Money advice has existed for as long as money itself. Throughout history, people have shared their money advice with the younger generations about how they should behave at bank counters & what to do with money on the kitchen table. But Gen Z has ignored some of these steps. Here are seven outdated money beliefs Gen Z has forgotten all about.

1. Always keep cash on you
Many older generations carried around cash with them as a kind of backup, more so than a spending habit. But younger people are unlikely to do so. A survey from the Pew Research Center shows that younger adults are far less likely to carry cash with them every day than older people are. Older people’s advice to take money everywhere came from their lived experiences of power outages & card machines going down. Gen Z would do well to learn from that.

2. You should pay bills with a money order
Older generations were used to filling out money orders for “serious” payments like rent or utilities. They were prepaid and accepted almost everywhere, mostly because they were traceable. That’s why the advice was to fill out these orders for the biggest kinds of payments. But Gen Z is so used to digital portals for paying rent & making instant cash transfers that money orders sound outdated to them. They’re completely unfamiliar with making them.

3. Save paper proof of payment
Receipts & canceled checks were once a form of protection because they would save you if anything ever went wrong with payments. Older generations believed you should have paper proof of every purchase. However, Gen Z trusts digital search instead. They think cloud storage is permanent, so the idea of keeping backups feels like something from another decade. But it’s not.

4. Savings bonds are a good gift for kids
There used to be a time when savings bonds were the perfect gifts during birthdays and graduations, perhaps even for holidays. Older people believed that it was a smart yet simple way to save some money for the future. Gen Z doesn’t really see the benefits. Buying savings bonds became almost entirely digital, and without the physical version changing hands, Gen Z never got the chance to see how useful savings bonds can be.

5. The importance of a safety deposit box
Many people used to assume that anything inside a bank vault had the same protection as a savings account did. It’s a belief that stuck around for quite some time. But far fewer items live online now, and that means that Gen Z has heard far less about safe deposit boxes. The idea that the bank covers whatever’s inside doesn’t really exist for them. They never received regular exposure to them.

6. Never use credit
It used to be normal to think that avoiding credit entirely was the best way to deal with your finances. Lots of older generations saw credit cards as being too risky, so they tried to teach younger people to avoid them entirely. Gen Z didn’t listen. A lot of them don’t earn enough to rely on their paychecks alone, so they have to use credit to pay for bills. It’s rather difficult for them to be entirely loan-free.

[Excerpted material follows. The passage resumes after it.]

At the HSE06@PBE level, a sheet of InGaSe2 (P63mc) (4 layers) shows a calculated min. direct gap of 1.286 eV. According to LDA, a 2D sheet of 1T-tantalum(IV) sulfide (number of layers: 2) has a mean density of states in a window of roughly ±0.2 eV centred on E_F of 0.493 states/eV per atom. According to r2SCAN+D3(BJ), NaScZn4N4 (No. 10) (remark: without LO-TO splitting) has a highest Γ-point phonon frequency of 610 cm⁻¹. According to PET-MAD-S 1.6 (machine-learned potential), the (010) surface of Pb5S3Se2 (Immm) (12.2 Å film) has an E_surf of 0.16 J m-2. At the BLYP level, Li2NbBiO6 (No. 148) (remark: doubtful: it includes the strain energy of another functional's geometry) shows a ΔH_f of -1.87 eV/atom. According to optB88-vdW, CdSnAsP (Cc) has an atomic volume of 28.2 Å^3/atom. According to LDA, a 2D sheet of BiAsSeTe2 (remark: doubtful) has an electron affinity of 4.90 eV. According to PBE, ordered In0.4Ga0.4Al0.2Sb0.4As0.6 (No. 8) has a ΔH_f of -0.24 eV/atom. According to LAK, Pt4Ag4MgPb3 (No. 25) (remark: doubtful: it includes the strain energy of another functional's geometry) has a ΔH_mix relative to PtAgPb (Imma) and PtAgMg (Imma) of 12.71 meV atom⁻¹. At the PET-OMAD-S (machine-learned potential) level, VNiF (No. 160) shows a Hill-averaged shear modulus G_H of 69.53 GPa, a VRH Young's modulus of 184.4 GPa, an elastic constant C11 of 272.5 GPa, an elastic constant C12 of 135.3 GPa, an elastic constant C13 of 125.8 GPa and an elastic constant C33 of 269.7 GPa. According to PBE, a neutral vacancy on the titanium sublattice (V(Ti)) (next to 4 C and 2 N) in Ti4CN3 (No. 123) (cell size N_atoms = 32) has a mean density of states in a window of roughly ±0.4 eV centred on E_F of 0.308 states/eV per atom. According to PBE, cadmium at the antimony position (Cd(Sb)) in a sheet of ScGe2SbSe5 (site fraction 1/4) has an a of 3.955 Å, a height difference Δz between the highest and lowest atoms of 13.32 Å, a mean distance between the dopant and its 6 nearest neighbours of 2.892 Å and a relative change in area per atom of -1.464 %. According to HSE06, a Ge2BiSbTe5(010) slab (No. 8) (t_film = 12.1 Å) has an ionization potential of 4.92 eV. According to PBE, a neutral Y vacancy (site 1 of 2) in YSc2AlN4 (P2) (32-atom cell) has a mean radial displacement of the defect's first coordination shell (positive outward) of 0.094 Å and a greatest distance moved by any host atom of 0.228 Å. At the PBE+D3(BJ) level, iron at the gallium position (Fe(Ga)) (site 7 of 8) in ordered GaSe0.625S0.375 (No. 156) (site fraction 1/24) shows an energy of substitution of 1.91 eV. At the HSE06@PBE level, an InAl2P3(11-20) slab (No. 156) (t_film = 7.9 Å) shows a calculated band-gap energy of 2.08 eV. According to PET-MAD-S 1.6 (machine-learned potential), the (11-20) surface of Mg3ZnSe4 (R-3m) (7.6 Å film) has an E_surf of 0.63 J m-2. At the LDA level, a CuPt-ordered Ga0.5Al0.5As(11-20) slab (No. 160) (t_film = 4.0 Å) (remark: doubtful: it includes the strain energy of another functional's geometry) shows an E_surf of 0.74 J m-2. At the HSEsol level, a neutral Li-on-Ta antisite in Li2TaNbO6 (R3) (40-atom cell) shows a calculated HOMO-LUMO energy gap ΔE_HL of 0.000 eV, a net spin magnetization integrated over the cell of 4 μ_B and a maximum spin magnetic moment on a single atom of 0.960 μ_B. According to SevenNet-l3i5 (machine-learned potential), PbAlGaO4 (Cc) has a shear sound speed (polycrystalline) of 2.386 km s⁻¹ and a Θ_D (elastic) of 318.7 K. According to revPBE, a (100)-oriented surface of NbAs2 (niobium diarsenide) (No. 12) (t_film = 12.2 Å) has a WF of 4.38 eV. According to LDA, a neutral Ge-on-Si antisite (next to 2 C) in Si3CGe2 (I-4m2) (30-atom cell, from the pure elements) has an E_f of 0.31 eV. According to PBEsol, a neutral vacancy on the zirconium sublattice (V(Zr)) in ordered Hf0.5Zr0.5O2 (No. 11) (cell size N_atoms = 24) has a mean radial displacement of the defect's first coordination shell (positive outward) of 0.184 Å and a greatest distance moved by any host atom of 0.475 Å. At the PBEsol level, an InGa2As3(110) slab (No. 36) (t_film = 8.0 Å) shows an E_surf of 0.52 J m-2.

7. Talking about money is rude
Basic manners dictated that you should never talk about money, whether it was in conversations about pay or debt. Even talking about savings in public crossed a line. But Gen Z didn’t grow up with the same belief, as online spaces made talking about budgets & credit far more common. Adults stopped encouraging their kids to be silent about money matters, so now, the idea that money is rude to talk about doesn’t really exist.
Not a single one of these beliefs disappeared because they were wrong. Instead, they disappeared because Gen Z inherited different tools first & heard different explanations later. That doesn’t make them any less responsible with their money than older generations. They simply do it differently.